If we ever took the time to really contemplate trials of this life, it would be obvious that God doesn't remove the temptation out of our path in life, he does, however, "with the temptation also make a way to escape, that ye may be able to bear it." (I Cor. 10:13) Yet, just providing this way isn't the end of the matter, we have a responsibility to take that way. It is all in God's divine plan for the free will of man that we must "choose you this day whom ye will serve." (Josh. 24:15) There is story after story in the Holy Bible to show us the importance of accepting the deliverance God has given us. Gideon, for example, was delivered long before he laid the fleece. He was given the victory long before he chose the 300, or even before he heard the enemy confess their fear. Yet, the battle was not over until Gideon both believed and accepted the victory God had provided.

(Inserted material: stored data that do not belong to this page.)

According to HSE, tetragonal Ag2CoAl3 (P4/mmm) (keeping the Ir2CoAl3 lattice) has a calculated band gap of 0.00 eV.

According to CAM-B3LYP, monoclinic Au2CdSiS3Te (Cm) has a calculated band gap of 3.40 eV.

At the optB88-vdW level, rhombohedral graphite (C) (shear strain of +3.38% between the [1-100] and [11-20] directions) shows a calculated band gap of 0.00 eV. In the lab, C (diamond, Fd-3m) shows a band gap of 5.47 eV (undoped).

According to LDA+U, tetragonal BaAl2GaSi (I4mm) has a calculated band gap of 0.00 eV.

At the GGA-PBEsol level, monoclinic BaZnCu2 (C2/m) shows a calculated band gap of 0.00 eV.

According to DFT-LDA, GaScO3 (R3c) has a calculated band gap of 3.90 eV.

At the GGA-PBEsol level, orthorhombic Ag4Zn2InGa (Cmmm) (+0.75% strain applied along the [001] axis) shows a calculated band gap of 0.00 eV.

According to r²SCAN, RbVTe3 (C2221) (on the lattice of CsVTe3) has a calculated band gap of 0.00 eV.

Jesus Christ's first message contained this fundamental element of Christianity: "The Spirit of the Lord is upon me, because he hath anointed me to preach the gospel to the poor; he hath sent me to heal the brokenhearted, to preach deliverance to the captives . . ." There comes a point in every trial that we must accept that we are able to have the victory over it; that we can be delivered from the situation that is trying to keep us in bondage. Jesus continued this message of available deliverance when he said the profound statement: "Remember Lot's wife." (Luke 17:32) Lot's wife was in the palm of deliverance. She was out of the place of evil, she was literally placed in the land of safety. Yet, she refused the way of escape; "Escape for thy life; look not behind thee, neither stay thou in all the plain . . ." (Gen. 19:5) By looking back she chose the place of destruction over the life God had placed before her.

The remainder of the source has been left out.